The recent article on the planned redevelopment of the Liberty Street School property (“Liberty School development faces multiple hurdles”) did, in fact, elicit “a sense of déjà vu,” as noted by Ethan Hartley in his excellent article on public discussion at the Planning Board’s Oct. 23 meeting.

Not long ago, the near demolition of two 19th-century buildings in the Warren Waterfront Historic District galvanized opposition from an energized and diverse group of citizens committed to the preservation and stewardship of the town’s most important asset: its historic buildings and streetscape. This project sought a Comprehensive Permit, a feature of the state’s Low to Moderate Income Housing Act, which streamlines town permitting as an incentive to build much needed affordable housing. Those who crafted this legislation in 1991 could not have envisioned the thoughtless intrusions on historic districts that the fig leaf of “affordability” has occasioned.

Once again, under the banner of the state’s affordable housing law, developers are seeking to introduce into this already-dense streetscape a building at odds with the scale and setting of a predominantly 19th-century residential neighborhood.
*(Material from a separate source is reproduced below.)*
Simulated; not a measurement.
{"formula": "Ba3W2O9", "space_group": "R-3m", "property": "electronic permittivity and Born charges", "method": {"name": "HSE06 perturbation theory, with the ions held, on the structure from r²SCAN", "program": "dft", "known_error": "In our tests of HSE06 on 19 crystals without moments, the electronic permittivity was typically 2% from the measured one, and at worst 35% too low."}, "notes": ["Those differ slightly, which adds to the error of any difference between the runs, and can by itself fail a check.", "The indices and the reflectance, at normal incidence, hold well below the gap and above the vibrations, and the polarisability is by Clausius and Mossotti's relation. A single permittivity is a mean over directions, and the single index and the reflectance follow from the mean electronic permittivity. The principal indices are listed lowest first, and the birefringence is their spread.", "Tensors have x along a and y in the plane of a and b, and a Born tensor is that of the atom at its site's listed position, with a row for each direction of the field. An element's sites are numbered in the structure's order.", "The values leave out spin–orbit coupling.", "The remaining notes are on the crystal's structure and ground state.", "In a wide-gap oxide of Ti, V, Nb, Ta, Mo or W, the gap in r²SCAN is typically 0 to 15% below the measured edge of absorption, by our tests."], "caution": "Some of these results are doubtful; see the notes after them.", "values": {"electronic_permittivity": 4.26, "refractive_index": 2.06, "principal_refractive_indices": [1.979, 2.104, 2.104], "birefringence": 0.125, "reflectance_below_the_gap": 0.12, "electronic_polarisability_Å3_per_formula_unit": 24.7, "electronic_permittivity_tensor": [[4.42, 0, 0], [0, 4.42, 0], [0, 0, 3.92]], "born_charges_e": [{"site": "Ba1", "mean": 2.73, "tensor": [[3.16, 0, 0], [0, 3.16, 0], [0, 0, 1.86]]}, {"site": "Ba2", "mean": 3.04, "tensor": [[2.95, 0, 0], [0, 2.95, 0], [0, 0, 3.24]]}, {"site": "W", "mean": 6.92, "tensor": [[7.51, 0, 0], [0, 7.51, 0], [0, 0, 5.75]]}, {"site": "O1", "mean": -2.89, "tensor": [[-1.79, 0, 0], [0, -4.35, 1.84], [0, 1.37, -2.53]]}, {"site": "O2", "mean": -2.33, "tensor": [[-2.88, 0.7, 0.72], [0.7, -2.07, -0.42], [0.9, -0.52, -2.04]]}]}, "structure": {"cell": {"a": 5.742, "c": 20.9}, "sites": [["Ba", "3a", 0, 0, 0], ["Ba", "6c", 0, 0, 0.2122], ["W", "6c", 0, 0, 0.3944], ["O", "9e", 0.5, 0, 0], ["O", "18h", 0.1584, 0.8416, 0.5624]], "relaxed_in": "r²SCAN", "starting_structure": "a calculated one from the Open Quantum Materials Database"}, "ground_state": {"method": "r²SCAN", "program": "dft", "energy_above_hull_meV_per_atom": 0, "magnetic_order": "none"}, "notes_on_the_results": {"notes": ["The field's k-mesh was a little too coarse. So HSE06's response is corrected by two thirds of the change that r²SCAN shows from that mesh to a converged one, since HSE06's electronic permittivity changed by about that share in our tests. Uncorrected, the mean electronic permittivity is 4.20.", "The structure's stability wasn't tested in HSE06. In r²SCAN a vibration at Γ is imaginary, at 73i cm⁻¹."]}, "run_times": {"this_property": ["HSE06 single point (14 atoms, 16 k-points): 10 s on 16 vCPUs (AMD EPYC).", "HSE06 DFPT permittivity and Born charges with their ground state (14 atoms, 16 k-points): 3.0 min on 16 vCPUs (AMD EPYC).", "r²SCAN DFPT permittivity and Born charges with their ground state (14 atoms, 16 k-points): 43 s on 4 vCPUs (AMD EPYC).", "r²SCAN DFPT permittivity and Born charges with their ground state (14 atoms, 4×4×4 k-mesh, further k-points of its own for the field's response): 14 s on 16 vCPUs (AMD EPYC).", "Together these used 57 vCPU-minutes."]}}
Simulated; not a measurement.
{"formula": "ScFeRh2", "space_group": "P4/mmm", "property": "orbital make-up of the electronic states", "method": {"name": "r²SCAN, with Löwdin's projections of the states", "program": "our DFT code", "known_error": "In our tests on 61 crystals, our DFT code and VASP agreed within 0.05 eV on a centre and 1 point on a share nine times in ten, but another choice of orbitals often changes a share by 10 to 60% of itself, and typically moves a centre by 0.1 eV, or by 0.3 for an early metal's d and 0.7 for a metal's p."}, "notes": ["Our DFT code projects the states on free atoms' orbitals, made orthogonal by Löwdin's method, and our own script averages over energy, so counts and shares are approximate.", "A shell's centre is the mean energy of the middle 80% of its filled states, over all its element's atoms, and its marks are the means around their 10% and 90% points. Its count includes its share of the bonds, so a formally empty shell has one too.", "Energies are from the Fermi level, and states are counted down to −12 eV, or −17 for Sc 3d. A shell may have gaps between its marks, so its centre is a mean and needn't be a level. Weight in a distant band can pull a mark far out, and the centre too.", "Densities of states are of both spins, and are converged to about 5%, except beside narrow peaks and in dips. Those at the Fermi level are averaged over about 0.1 eV, so beside a steep edge they take in its tail.", "The rest of the states lies in shells that aren't named, such as most elements' outer s, or in no orbital, as between the atoms. Most metals' empty p shells aren't projected on, so their neighbours' counts and shares take in part of that weight.", "The d shell of Sc is wide enough to take in part of the neighbours' states, so its weight in the filled states and at the Fermi level can be too high.", "The remaining notes are on the crystal's structure and ground state.", "r²SCAN puts the magnetic metals Cr, Fe and Co too low in energy beside many of their compounds, so one that has been made can seem unstable, most of all where that element is among its competing phases.", "r²SCAN can give a metal moments that are too large, or that the real one lacks, and can choose the wrong order."], "caution": "The crystal's structure or ground state is in some doubt; see the notes after the results.", "values": {"filled_shells": {"Sc 3d": {"electrons_per_atom": 1.9, "centre_eV": -3.02, "lower_mark_eV": -4.9, "upper_mark_eV": -0.9}, "Fe 3d": {"electrons_per_atom": 6.3, "centre_eV": -4.03, "lower_mark_eV": -5.3, "upper_mark_eV": -1.4}, "Rh 4d": {"electrons_per_atom": 8.4, "centre_eV": -2.88, "lower_mark_eV": -4.6, "upper_mark_eV": -1.3}}, "states_at_the_fermi_level_per_eV_per_atom": 0.39, "mean_states_per_eV_per_atom_in_ranges_from_the_fermi_level": {"−1.5 to 0 eV": 0.64, "−0.3 to 0 eV": 0.35, "0 to 0.3 eV": 0.6, "0 to 1.5 eV": 0.89}, "shares_at_the_fermi_level_percent": {"Rh 4d": 45, "Fe 3d": 29, "Sc 3d": 10, "the rest": 16}, "states_at_the_fermi_level_per_eV_per_atom_of_its_element": {"Sc 3d": 0.16, "Fe 3d": 0.46, "Rh 4d": 0.35}}, "structure": {"cell": {"a": 4.301, "c": 3.196}, "sites": [["Sc", "1a", 0, 0, 0], ["Fe", "1c", 0.5, 0.5, 0], ["Rh", "2e", 0, 0.5, 0.5]], "relaxed_in": "r²SCAN", "starting_structure": "a calculated one from the Alexandria database"}, "ground_state": {"method": "r²SCAN", "program": "our DFT code", "energy_above_hull_meV_per_atom": 35, "magnetic_order": "antiferromagnetic", "kind_of_order_is_decided_in_this_method": false}, "notes_on_the_results": {"notes": ["Within 1.5 eV of the Fermi level the density of states, per eV and atom and averaged over about 0.1 eV, is highest (1.50) at +0.70 eV. It stays above half of that from +0.23 to +0.97 eV. Within 1.5 eV of the Fermi level it is lowest (0.34) at −0.15 eV.", "The remaining notes are on the crystal's structure and ground state.", "The magnetic order is undecided, since the lowest states are too close to rank with confidence."]}, "run_times": {"this_property": ["Our DFT code, r²SCAN single point with density of states (8 atoms, 396 k-points, 2,541-point k-mesh for the density of states, spin-polarised): 22 s on 16 vCPUs (AMD EPYC)."]}}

The new 18-unit condominium would be crowded to the rear of the 1847 Liberty Street School with every square inch of available soil commandeered for the lofty purpose of — you guessed it — parking. While the school building itself would be saved, its historical setting—an inseparable component of its architectural value, would be destroyed.

The inappropriateness of the proposed new building aside, it is worthwhile to consider the history of the school, a remarkable survival and a rare example of the combined efforts of renowned educator Henry Barnard (1809-1900) and Rhode Island architect Thomas A. Tefft (1826-1859).

Amidst a rising sentiment for the professionalization of public education, the RI General Assembly in 1843 hired emerging pedagogue and Connecticut resident Henry Barnard to undertake a survey of the state’s public schoolhouses. This survey took him to every county in the state, from the small number of substantial stone schoolhouses of prosperous Providence and Newport to an endless variety of crude, barely serviceable one-room structures in the rural hinterlands.

When the survey was finished, Barnard submitted a report to the General Assembly mincing no words in his assessment of the state’s public schoolhouses:

"They are, almost universally, exposed to the noise, dust and danger of the highway, unattractive, if not positively repulsive in their external and internal appearance, and built at the least possible expense of materials and labor."

While surveying a small schoolhouse in rural Richmond, Barnard encountered a 17-year-old elementary school teacher named Thomas A. Tefft. To serve as a teacher at age 17 was not unheard of at the time. At this young age, Tefft already showed considerable artistic abilities.

Impressed with the quality of his work, Barnard encouraged Tefft to come to Providence to study architecture at Brown University. Commencing his studies in 1846, he worked as a draftsman for the Providence firm of Tallman and Bucklin to help defray the expense of his education. As Barnard’s protégé, Tefft designed model schoolhouses in a number of Rhode Island communities, several illustrated in the pages of Barnard’s groundbreaking 1848 study, “School Architecture”.

One of the model schools featured among Tefft’s plans and drawings (illustrated in School Architecture) was the public high school built by the Town of Warren, now known as the Liberty Street School. Erected shortly after the publication of Barnard’s innovative study, this was the third public high school built in the state and the only one of the three that survives.

It is worth noting that Tefft sited the school far enough back from Liberty Street to allow an ample front yard comprising a central yard leading to the main entrance flanked by separate boys’ and girls’ schoolyards. The property was thoughtfully landscaped with a well for drinking water next to the school and privies placed at the far corners of the lot. The unlikely and remarkable survival of the town’s first high school—in its original setting—merits considerable recognition for the story it tells of Warren’s social history as well as its significance as a handsome and rare Thomas Tefft-designed building.

After graduation from Brown, Tefft went on to design major works including Providence’s first Union Station (demolished after an 1896 fire) and Central Congregational Church (now the RISD Student Union) before his untimely death in Europe at age 33. Warren is indeed fortunate to have one of his surviving schoolhouses.

Surrendering the historical setting of this important 1847 schoolhouse to accommodate an oversized and ill-conceived condominium shoehorned to the rear of the former schoolyard is the last thing Warren’s Waterfront District needs.

Ned Connors is a Preservation Consultant who resides in Riverside, RI.